By Christopher Sabatini
An important role of international electoral observation is to determine not only whether a given election is “clean” (no fraud committed in the issuing and counting of votes), but also whether the electoral process was “free and fair.” There is no one manual establishing a uniform set of international standards; the Organization of American States, the European Union, and the Carter Center, for instance, each has its own manual. Nevertheless, the international community has agreed on a general set of principles of “best practices” to evaluate the degree of fairness and freedom of electoral processes:
1) Freedom from coercion: voting authorities are supposed to ensure that voters are not coerced or bribed to participate in the elections or cast their vote for a specific side.
2) Use of public resources for partisan purposes: gross, overt use of state resources—funds, state offices, armed forces, other public officials, materials, social welfare programs—for partisan or campaign purposes creates an unlevel playing field.
3) Relatively equal access to public media: unequal content, air or paper space, and unequal coverage in public media for partisan purposes during the campaign creates an unfair playing field.
4) Voter access to information: all major candidates should be able to distribute materials and information without intimidation or efforts to block by opponents.

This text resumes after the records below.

At the r²SCAN+rVV10 level, MoAs (I4_1md) shows an atomic volume of 16.1 Å^3/atom.

At the PET-OMat-S (machine-learned potential) level, Co4Pt3Pd (Pmmm) shows an atomic volume of 13.4 Å^3/atom.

Simulation summary

ωB97M-V/SMD//B3LYP-D4 with no outer waters predicts that [AuBr3(H2O)] dissolved in water (SP-4 geometry, singlet spin state) has a lowest Wiberg bond order from Au to Br of 0.45, a highest Wiberg bond order from Au to Br of 0.64 and a Wiberg bond order from Au to water of 0.22.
According to PBEsol, Fe7Ni (Fm-3m) (remark: not the ground state; doubtful) has a stiffness matrix element C44 of 199.3 GPa, a highest spin moment of any atom of 1.805 μB, a Hill-averaged Poisson ratio of 0.249, a vL (polycrystal) of 6.700 km/s, a speed of sound (shear waves, polycrystal) of 3.875 km/s and a Debye temperature from elastic constants of 589.2 K.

formula	symmetry	case	observed	theory	result
W5Mo2N7	P-6m2	at 6 GPa	-	LAK	mean atomic volume 10 Å³ per atom
Cd3 O2 Se1	P-3m1, trigonal	-	-	WC	computed energy gap 0.0 eV
ordered Mg0.25Zn0.75O	Cm, monoclinic	-	Mg0.25Zn0.75O (alloy, P63mc): band gap 3.83 eV (film, optical absorption)	HSE06@PBE	computed lowest direct band-gap energy E_dir 3.003 eV
cubic palladium diselenide	-	-	-	RPBE	electronic density of states near the Fermi level (within about 0.4 eV) 0.563 states/eV per atom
Computed values

ZnGaBi (F-43m), neutral Zn vacancy, 24-atom cell, from the pure elements; PET-OMat-S (machine-learned potential); formation energy 0.1 eV
CuNi₂(001) (C2/c), 10.1 Å film; r2SCAN+rVV10; work function 5.0 eV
{"formula": "rhombohedral Ni₃TeO₆", "sg": "R3", "lab value": "volume = 10.34 Å³/atom (diffraction)", "xc": "r2SCAN+rVV10", "atomic volume [Å³/atom]": 10.2}
{"formula": "hexagonal NbCo₃", "sg": "P6₃mc", "lab value": "NbCo3 (phase not stated): formation enthalpy = -14.1 kcal/mol, or -0.153 eV/atom (298 K)", "xc": "RPBE", "ΔE_f [eV/atom]": -0.09}
{"formula": "cubic TiFe", "sg": "Pm3̄m", "lab value": "formation enthalpy = -45 kJ/mol (at 298 K, by solution calorimetry)", "xc": "revPBE", "ΔE_f [eV/atom]": -0.39}
{"formula": "tetragonal HfAu", "sg": "P4/nmm", "xc": "revTPSS", "ΔE_f [eV/atom]": -0.55}
{"formula": "Li2B4O7", "sg": "I41cd", "lab value": "formation enthalpy = -804 kcal/mol (298 K)", "xc": "r2SCAN", "ΔE_f [eV/atom]": -2.58}
{"formula": "half-Heusler HoNiSb", "lab value": "band gap = 0.15 eV (thermal activation gap)", "xc": "HSEsol", "remark": "4f levels left out", "theoretical energy gap [eV]": 0.44}
{"formula": "monoclinic Ca₂AlNbO₆", "sg": "P2₁/c", "xc": "r2SCAN0", "atomic volume [Å³/atom]": 10.9}
{"formula": "K4Ge(P2S6)2", "sg": "C2/c", "xc": "r2SCAN+D4", "ΔE_f [eV/atom]": -0.79}
{"formula": "2H-WSe₂", "xc": "r2SCAN0", "frequency of the highest optical mode at Γ with LO–TO splitting [cm-1]": 325}
{"formula": "B2 TiNi", "lab value": "C44 = 40 GPa (B2)", "xc": "r2SCAN+D4", "second-order elastic constant C33 [GPa]": 205, "second-order elastic constant C44 [GPa]": 48.0, "second-order elastic constant C66 [GPa]": 48.0}
{"formula": "iridarsenite (IrAs₂)", "lab value": "optical gap = 1.0 eV (300 K, direct, approximate)", "xc": "revPBE+D3", "theoretical energy gap [eV]": 0.88}
{"formula": "CsCl-type ScAg", "lab value": "formation enthalpy = -52.5 kJ/mol", "xc": "HSE06+D3", "ΔE_f [eV/atom]": -0.28}
{"formula": "α-Co₂SiO₄", "xc": "r2SCAN0", "second-order elastic constant C33 [GPa]": 326, "second-order elastic constant C44 [GPa]": 58.9, "second-order elastic constant C66 [GPa]": 52.0}
{"formula": "zinc-blende CuCl", "lab value": "volume = 19.90 Å³/atom (diffraction)", "xc": "r2SCAN-L", "atomic volume [Å³/atom]": 19.4}
{"formula": "orpiment (As₂S₃)", "sg": "P2₁/c", "lab value": "formation enthalpy = -83 kJ/mol, or -0.172 eV/atom (orpiment, single crystal, 298 K)", "xc": "r2SCAN+rVV10", "ΔE_f [eV/atom]": -0.17}
{"formula": "tetragonal LaOCl", "sg": "P4/nmm", "lab value": "a = 4.119, c = 6.883 Å", "xc": "MS2", "a [Å]": 4.099, "lattice parameter c [Å]": 6.902}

DFT results

hexagonal YFe$_4$B in P6/mmm, hexagonal was studied in r²SCAN, where its ε″ (interband, 0.5 eV) equals 62, its ε″ (interband, 0.75 eV) equals 41, its ε″ (interband, 1 eV) equals 36, its ε″ (interband, 1.25 eV) equals 32, its ε″ (interband, 1.5 eV) equals 29 and its ε″ (interband, 2 eV) equals 22.
monoclinic SrMg$_{11}$Zn in C2/m, monoclinic was studied in r²SCAN, where its shear elastic modulus equals 25.5 GPa, its E equals 62.4 GPa, its ν equals 0.22, its D$_{calc}$ equals 2.26 g/cm³, its bulk modulus of elasticity equals 37.5 GPa and its universal anisotropy factor A$_U$ equals 0.21.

5) Secrecy of the vote: voters should be assured that their vote is secret and that their participation will not be used against them on Election Day. (This latter one is a tough one because in countries where there is obligatory voting, state authorities do have access to who has voted and can—though often don’t—fine those who don’t cast a ballot. But using that information in a partisan manner to get people to vote on election day (something the PRI used to do) is a violation and falls under the coercion of voters—because in many cases the intimidator doesn’t know how the voter will vote—though often they will pretend they can.)
6) Transparency of the voting process: to ensure confidence in the voting process, credible, non-partisan groups should be allowed to observe voter lists (through a sample), the processes for establishing voting locations, the voting process (with due respect for secrecy) and the process or algorithms for tabulating votes.
7) Transparency of financing: party and candidate spending on campaigns should be reported according the local laws and should be transparent.
8) Impartiality of Electoral Authorities: officials regulating an election must act in a non-biased, effective, transparent and accountable manner.
9) Impartiality of Electoral Laws: electoral laws must be approved with the consent of and input from leading opposition forces, must be enforced impartially, and should not be changed unilaterally or in an ad hoc manner (i.e., on Election Day).
10) Elected officials must recognize the results of the election, and allow for a smooth transfer of full powers to new winners.